Today is the last pick up of our Winter CSA that began shortly before Thanksgiving. What a blast it has been! As I discussed in the previous article on How to Choose a CSA, there really are a lot of considerations to make. Our Winter CSA subscription was an experiment and an adventure -- we wanted to see just what you would get across five Winter months. Elain and Everblossom Farm did not disappoint.

In mid-January, with all the cold and snow in Pennsylvania this year, there was a lull in plant growth. Elaine made a command decision to cancel one of the January pick ups and replace it with another at the end of the season. Then, as February opened into March, she had a bloom in growth and added an extra pick up to ensure the produce wasn't wasted. Where the initial pickups were full of Winter squash, this last month has had a lot of greens, both lettuce and cooking greens.

In the post on choosing a CSA, I talked about being exposed to new vegetables and having to learn more about how to cook them. That certainly happened here for me.
  • I had never had celeriac, a big root bulb that I learned to cook and smash like potatoes. Mixed with broth and butter, it had a mild celery flavour and mashed potato texture.
  • I had limited greens experience. I've used Chard quite a bit, but never turnip, beet, and radish greens, and only rarely kale. I don't think I'd cooked collard greens. I used Mark Bittman's How to Cook Everything to tackle a bunch of these and learn variety. I found his preparation of greens with yogurt just phenomenal over rice. Elaine herself had given us a recipe for beet greens with bacon, which was a hit in our home and a few months later in my mom's. With the greens, I learned the frequently a teaspoon of sugar would make all the difference, and to toss in a lot of other flavors. Sadly, a giant bundle of greens wilts down to maybe a single meal of veggies. 
  • Turnips. I had eaten turnips at various points in my life. I had not been keen on them. Usually someone was disguising them as potatoes, and they just aren't potatoes. I've been avoiding cooking mine, frankly, by putting them in the back of the produce drawer. But, last night I decided Bittman had to save me. I tried his Braised and Glazed root veggie recipe, which basically cooks the turnips in a small amount of broth and butter, then boils off the liquid to leave them coated in a glossy intense sauce. My son and I agreed they were excellent. I actually had seconds. My husband thought the turnip flavor was still too strong and rejected them. 
  • Blue Hubbard squash. This was the giant blue-green pumpkin size squash I used for pie and soup in the late Fall. I love love love this squash. This was my first time with this kind of Winter squash and I will definitely try to find it again this Fall. 
  • Pea shoots. This is exactly what it sounds like, the green shoot vines from planted peas. I am thinking you must overseed the peas and then thin them to harvest the shoots. Anyhow, you get these little vines. Elaine presented us with a recipe to use them in an Asian subo noodle with shitaki mushrooms dish. Most excellent. So much so, I cooked it twice. I'm not one on cooking things twice, generally. I also through them in other soups and stews and they worked great. 

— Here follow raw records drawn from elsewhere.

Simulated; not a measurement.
{"material": "ZrZn on c-BN(001)", "family": "contacts to nitride semiconductors", "design": {"semiconductor": "c-BN", "face": "(001)", "contact": "ZrZn"}, "name": "ZrZn on c-BN(001)", "semiconductor": "c-BN", "semiconductor_face": "(001)", "contact": "ZrZn", "contact_structure": "relaxed from COD 1540230", "contact_space_group": "Pm-3m", "spin": "none, so any magnetic order is left out", "terminating_element": null, "segregated_element": null, "method": "Periodic cells of alternating semiconductor and contact, each with two interfaces and its own orientation of the contact, which takes the strain. The learned potential PET-MAD chose each cell's endings and arrangement. Our DFT code then relaxed all but the semiconductor's middle in r²SCAN (PAW, 480 eV). A barrier joins r²SCAN's Fermi level to the bulk's HSE06 band edges through the electrostatic potential in that middle, with spin–orbit coupling in the valence edge. It and the interface energy are means of the cell's two interfaces. The interface energy is against the bulk semiconductor and the strained contact, whose strain energy is the learned potential's, at the chemical potentials given, which are in the middle of any range that is left free, and against the pure element for any added atoms. That with no reservoir has each cell at the potentials that favour it least, of those that the two crystals allow. A relaxation has settled once its forces are under 0.12 eV/Å and the next step promises under 0.03 eV, or once they are under 0.35 eV/Å and two steps have gained under 0.03 eV.", "check_against_measurements": {"summary": "This method failed its comparison with measurements on such contacts. Against published electron barriers of 13 contacts on GaN and AlN, it was 1.16 eV off (root mean square), though studies of n-type and p-type layers differ by more than that among themselves. Within one study, the difference between two contacts was 1.00 eV off, which is worse than the 0.42 eV of predicting none. AlGaN₂, BN, most compounds and interface energies are unchecked. That comparison came before the search was made to favour stoichiometric faces, and a rerun of most of its cases was still worse than predicting none. The calculated gaps of GaN and AlN are 3.15 and 5.61 eV, against a measured 3.43 (Liu et al., MRS Proceedings) and 6.02 (Physical Review B 82, 075208, 2010). So these values are this method's, and aren't known to be a real contact's.", "properties": {}}, "notes": ["with one cell, the barrier is that of the arrangement found, and another search could give a different one", "every interface is clean and at 0 K; the search lets the outer 3 to 4 Å of each crystal mix, which for a reactive metal can take up most or all of the contact, as that may be only 11 Å thick", "the search is short and can miss the lowest arrangement, and the barriers have no image lowering or band bending", "the k-mesh is shifted to leave out the zone's centre, so states at a band's very edge aren't sampled; a negative barrier means that 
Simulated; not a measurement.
{"formula": "CdHfO3", "space_group": "Pnma", "property": "electric field gradients and quadrupole couplings", "method": {"name": "r²SCAN", "program": "dft", "known_error": "In our tests on 74 crystals, 83 quadrupole couplings of various elements lay typically 10% from the measured ones, and within 25% four times in five, though small ones can be far off."}, "notes": ["The gradients are for atoms at rest. Vzz is the tensor's principal value of largest size. A coupling is the size of eQVzz/h, for the isotope's tabulated quadrupole moment Q (Stone, IAEA, INDC(NDS)-0833, 2021). A site's number counts its element's sites in the structure's order.", "Spin–orbit coupling is left out, which can move the gradients at and beside Hf. In our tests it moved some heavy elements' by next to nothing, and Bi's in Bi₂Se₃ by over half.", "The remaining notes are on the crystal's structure and ground state.", "The gap in r²SCAN is typically 20 to 30% too narrow, by our tests."], "structure": {"cell": {"a": 5.666, "b": 7.978, "c": 5.504}, "sites": [["Cd", "4c", 0.045, 0.25, 0.4901], ["Hf", "4a", 0, 0, 0], ["O", "4c", 0.4516, 0.25, 0.6097], ["O", "8d", 0.1934, 0.5585, 0.6897]], "relaxed_in": "r²SCAN", "starting_structure": "a calculated one from the Materials Project"}, "values": {"sites": {"Cd": {"Vzz_1e21_V_per_m2": -6.58, "asymmetry": 0.16}, "Hf": {"Vzz_1e21_V_per_m2": 8.87, "asymmetry": 0.06, "isotope": "177Hf", "quadrupole_coupling_size_MHz": 723, "highest_NQR_line_MHz": 155}, "O1": {"Vzz_1e21_V_per_m2": 2.82, "asymmetry": 0.1, "Vzz_axis": "at 82° to its shortest bond (to Hf)", "isotope": "17O", "quadrupole_coupling_size_MHz": 1.75, "highest_NQR_line_MHz": 0.523}, "O2": {"Vzz_1e21_V_per_m2": 1.78, "asymmetry": 0.66, "Vzz_axis": "towards a neighbouring Cd", "isotope": "17O", "quadrupole_coupling_size_MHz": 1.1, "highest_NQR_line_MHz": 0.307}}}, "ground_state": {"method": "r²SCAN", "program": "dft", "energy_above_hull_meV_per_atom": 18, "magnetic_order": "none"}, "notes_on_the_results": {"notes": ["By Löwdin's projections, O1's p orbital along the axis of Vzz holds 1.69 electrons, and the two across it 1.72 each on average; O2's p orbital along the axis of Vzz holds 1.70 electrons, and the two across it 1.71 each on average. These counts move charge from anions to cations, so they compare only between sites with like neighbours, and to about 0.03 electron. In our tests an imbalance of under 0.2 electron followed the gradient poorly."]}, "run_times": {"this_property": ["r²SCAN single point with electric field gradients (20 atoms, 150 k-points): 17 s on 4 vCPUs (AMD EPYC).", "r²SCAN single point (20 atoms, 150 k-points): 23 s on 4 vCPUs (AMD EPYC).", "Together these used 2.7 vCPU-minutes."]}}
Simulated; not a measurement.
{"formula": "La2FePdO6", "space_group": "C2/m", "property": "orbital make-up of the electronic states", "method": {"name": "r²SCAN+U (U = 2.5 eV on Fe), with Löwdin's projections of the states", "program": "our DFT code", "known_error": "In our tests on eleven compounds of Cr to Ni, VASP's U, which acts on other orbitals than our DFT code's, gave the d states 1 to 9 points more of the valence edge, in one made the lowest empty state another band's, and moved the d states' centre up by up to 0.4 eV and the anion's p down by up to 0.6 in the five where those were compared, while another choice of orbitals often changes a share by 10 to 60% of itself."}, "notes": ["Our DFT code projects the states on free atoms' orbitals, made orthogonal by Löwdin's method, and our own script averages over energy, so counts and shares are approximate.", "A shell's centre is the mean energy of the middle 80% of its filled states, over all its element's atoms, and its marks are the means around their 10% and 90% points. Its count includes its share of the bonds, so a formally empty shell has one too.", "What a shell has below the lowest energy that is counted, as in the 2s bands of N, O and F, is left out, so its count can be short.", "Energies are from the valence-band top, and states are counted down to −12 eV. A shell may have gaps between its marks, so its centre is a mean and needn't be a level. Weight in a distant band can pull a mark far out, and the centre too.", "The U lowers the filled states of the shell that it acts on and raises the empty ones, so these figures depend on its size.", "The shares of the highest filled and the lowest empty state are means over any states that are degenerate with them. Those within 0.3 eV can differ, since a flatter band nearby can outweigh that state.", "The rest of the states lies in shells that aren't named, such as most elements' outer s, or in no orbital, as between the atoms. Most metals' empty p shells aren't projected on, so their neighbours' counts and shares take in part of that weight.", "The d shell of La is wide enough to take in part of the neighbours' states, so its weight in the filled states can be too high.", "The f shell of La is empty in the free atom, so its count is mixed in from other states, and its weight in the filled states depends much on the projection.", "The remaining notes are on the crystal's structure and ground state.", "r²SCAN+U can choose the wrong magnetic order, or give one to a crystal that really has none."], "caution": "The crystal's structure or ground state is in some doubt; see the notes after the results.", "structure": {"cell": {"a": 9.901, "b": 5.506, "c": 5.599, "beta": 123.96}, "sites": [["La", "4i", 0.248, 0, 0.7357], ["Fe", "2a", 0, 0, 0], ["Pd", "2d", 0, 0.5, 0.5], ["O", "4i", 0.2325, 0, 0.1404], ["O", "8j", 0.0565, 0.249, 0.3048]], "relaxed_in": "r²SCAN+U (U = 2.5 eV on Fe)", "starting_structure": "a calculated one from the Alexandria database"}, "values": {"filled_shells": {"La 5d": {"electrons_per_atom": 1.1, "centre_eV": -3.96, "lower_mark_eV": -6.0, "upper_mark_eV": -1.9}, "La 4f": {"electrons_per_atom": 0.2, "centre_eV": -3.1, "lower_mark_eV": -5.3, "upper_mark_eV": -1.6}, "Fe 3d": {"electrons_per_atom": 5.7, "centre_eV": -6.46, "lower_mark_eV": -7.7, "upper_mark_eV": -2.5}, "Pd 4d": {"electrons_per_atom": 8.2, "centre_eV": -3.61, "lower_mark_eV": -6.2, "upper_mark_eV": -1.1}, "O 2p": {"electrons_per_atom": 4.9, "centre_eV": -3.59, "lower_mark_eV": -6.1, "upper_mark_eV": -1.6}}, "shares_within_0.3_eV_of_the_valence_band_top_percent": {"O 2p": 46, "Pd 4d": 41, "Fe 3d": 4, "La 5d": 2, "La 4f": 1, "the rest": 6}, "shares_within_0.3_eV_of_the_conduction_band_bottom_percent": {"Pd 4d": 37, "Fe 3d": 27, "O 2p": 25, "La 5d": 1, "the rest": 9}, "shares_of_the_highest_filled_state_percent": {"O 2p": 51, "Pd 4d": 42, "La 4f": 2, "La 5d": 1, "the rest": 5}, "shares_of_the_lowest_empty_state_percent": {"Pd 4d": 36, "Fe 3d": 36, "O 2p": 18, "La 5d": 1, "the rest": 9}, "other_spins_edge_below_the_valence_band_top_eV": 0.87, "other_spins_edge_above_the_conduction_band_bottom_eV": 0.48, "top_and_bottom_have_opposite_spins": false}, "ground_state": {"method": "r²SCAN+U", "program": "our DFT code", "energy_above_hull_meV_per_atom": 51, "magnetic_order": "ferrimagnetic"}, "notes_on_the_results": {"notes": ["The remaining notes are on the crystal's structure and ground state.", "The crystal's relaxation began in space group R-3 with 10 atoms in the primitive cell, and didn't keep that symmetry.", "The electrons with a U may settle in several states, and this is the lowest that a search found in this cell.", "The crystal has moments on Pd, which has no U, and in our tests on such compounds the gap in r²SCAN+U was typically a third of HSE06's."]}, "run_times": {"this_property": ["Our DFT code, r²SCAN+U single point with density of states (20 atoms, 100 k-points, 700-point k-mesh for the density of states, spin-polarised): 5.2 min on 16 vCPUs (AMD EPYC)."]}}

0.2518], ["H", 0.6667, 0.1667, 0.2518], ["H", 0.8333, 0.5, 0.2518], ["H", 0.0, 0.8333, 0.2518], ["H", 0.0, 0.3333, 0.2518], ["O", 0.1207, 0.3564, 0.7566], ["O", 0.4727, 0.7857, 0.8516], ["Si", 0.8442, 0.0566, 0.7899], ["Zn", 0.7182, 0.8355, 0.7366], ["Zn", 0.8231, 0.3234, 0.6433], ["O", 0.0883, 0.7354, 0.913], ["O", 0.6573, 0.1868, 0.6691], ["O", 0.7031, 0.9254, 0.806], ["O", 0.7974, 0.5809, 0.87], ["O", 0.9948, 0.489, 0.6218], ["Zn", 0.7094, 0.5508, 0.7965], ["O", 0.6252, 0.6256, 0.6663], ["Zn", 0.9716, 0.8641, 0.7626], ["O", 0.4583, 0.1003, 0.7695], ["O", 0.4317, 0.2625, 0.8637], ["O", 0.4975, 0.9976, 0.6217], ["O", 0.1174, 0.0524, 0.8615], ["O", 0.4814, 0.342, 0.6662], ["O", 0.8888, 0.7383, 0.7981], ["O", 0.5556, 0.4458, 0.7698], ["O", 0.5913, 0.6863, 0.91], ["Zn", 0.8599, 0.6487, 0.7013], ["O", 0.3767, 0.3272, 0.7273], ["O", 0.3105, 0.038, 0.9036], ["O", 0.2848, 0.1909, 0.7953], ["Zn", 0.3357, 0.0087, 0.944], ["Si", 0.5404, 0.4725, 0.736], ["O", 0.1821, 0.3306, 0.9658], ["O", 0.1192, 0.1783, 0.69], ["Zn", 0.7131, 0.3376, 0.6988], ["Zn", 0.8164, 0.3081, 0.8158], ["Zn", 0.3131, 0.2056, 0.6877], ["Zn", 0.4253, 0.6147, 0.9358], ["O", 0.8268, 0.0114, 0.6722], ["O", 0.0616, 0.2118, 0.9157], ["Zn", 0.9523, 0.1032, 0.8528], ["Zn", 0.0043, 0.8156, 0.9453], ["O", 0.9791, 0.8257, 0.6702], ["Zn", 0.1925, 0.36, 0.7139], ["O", 0.6626, 0.3394, 0.9635], ["O", 0.6748, 0.8331, 0.6208], ["Zn", 0.1587, 0.9797, 0.6441], ["Si", 0.1368, 0.5918, 0.7011], ["O", 0.5864, 0.2158, 0.9023], ["Zn", 0.1749,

Our final delivery will be greens greens greens. My greenhouse I discussed in this earlier post as a sad affair has exploded. Mostly it is weeds that have exploded, but the few lettuce and spinach plants, along with a handful of onions, have shot up in the weeks I was away as well. Shot up literally, it looks like several of the lettuce are ready to bolt. :(

As we leave the CSA season, I'm looking to my local farm to get asparagus to tide me over in fresh veggies until the farmer's market opens in late May.

Sunday, November 21, 2010

The Winter CSA Experiment

Our first pick up
Sometime earlier this year, I stumbled upon The Winter Harvest by Elliot Coleman. "The Winter Huh?", was my first thought, then, "kindle edition?" Sure enough, there is one. The first chapter left me intrigued and befuddled. In the middle of Maine, Elliot Coleman runs a winter CSA, a big one. And the book strives to share with the average ambitious gardener how they too can have fresh produce all Winter long.  I'm an average, slightly over-ambitious gardener.  But for all it's convenience and wonder, Kindle doesn't do photos justice. No library copy of the book was available. So within a few days of discovery, I found myself cracking the bind of The Winter Harvest in my early-Summer living room. Beautiful big pictures showed huge hoop houses full of green produce with snow all around. Coleman provides the reader with details of the equipment and, more importantly, the timing they need to have that kind of picture in their own yard. Ambition set in and I tried to get seeds in the ground, appropriately timed for the right light and heat necessary. At some point, reality also set in. I live in the woods and my greenhouse is a product of a years-ago over-ambitious idea of creating a Winter wonderland. But, well, I live in the woods.  The seeds I planted this August all sprouted, but struggling for light are weak, skinny stemmed shadows of the real thing.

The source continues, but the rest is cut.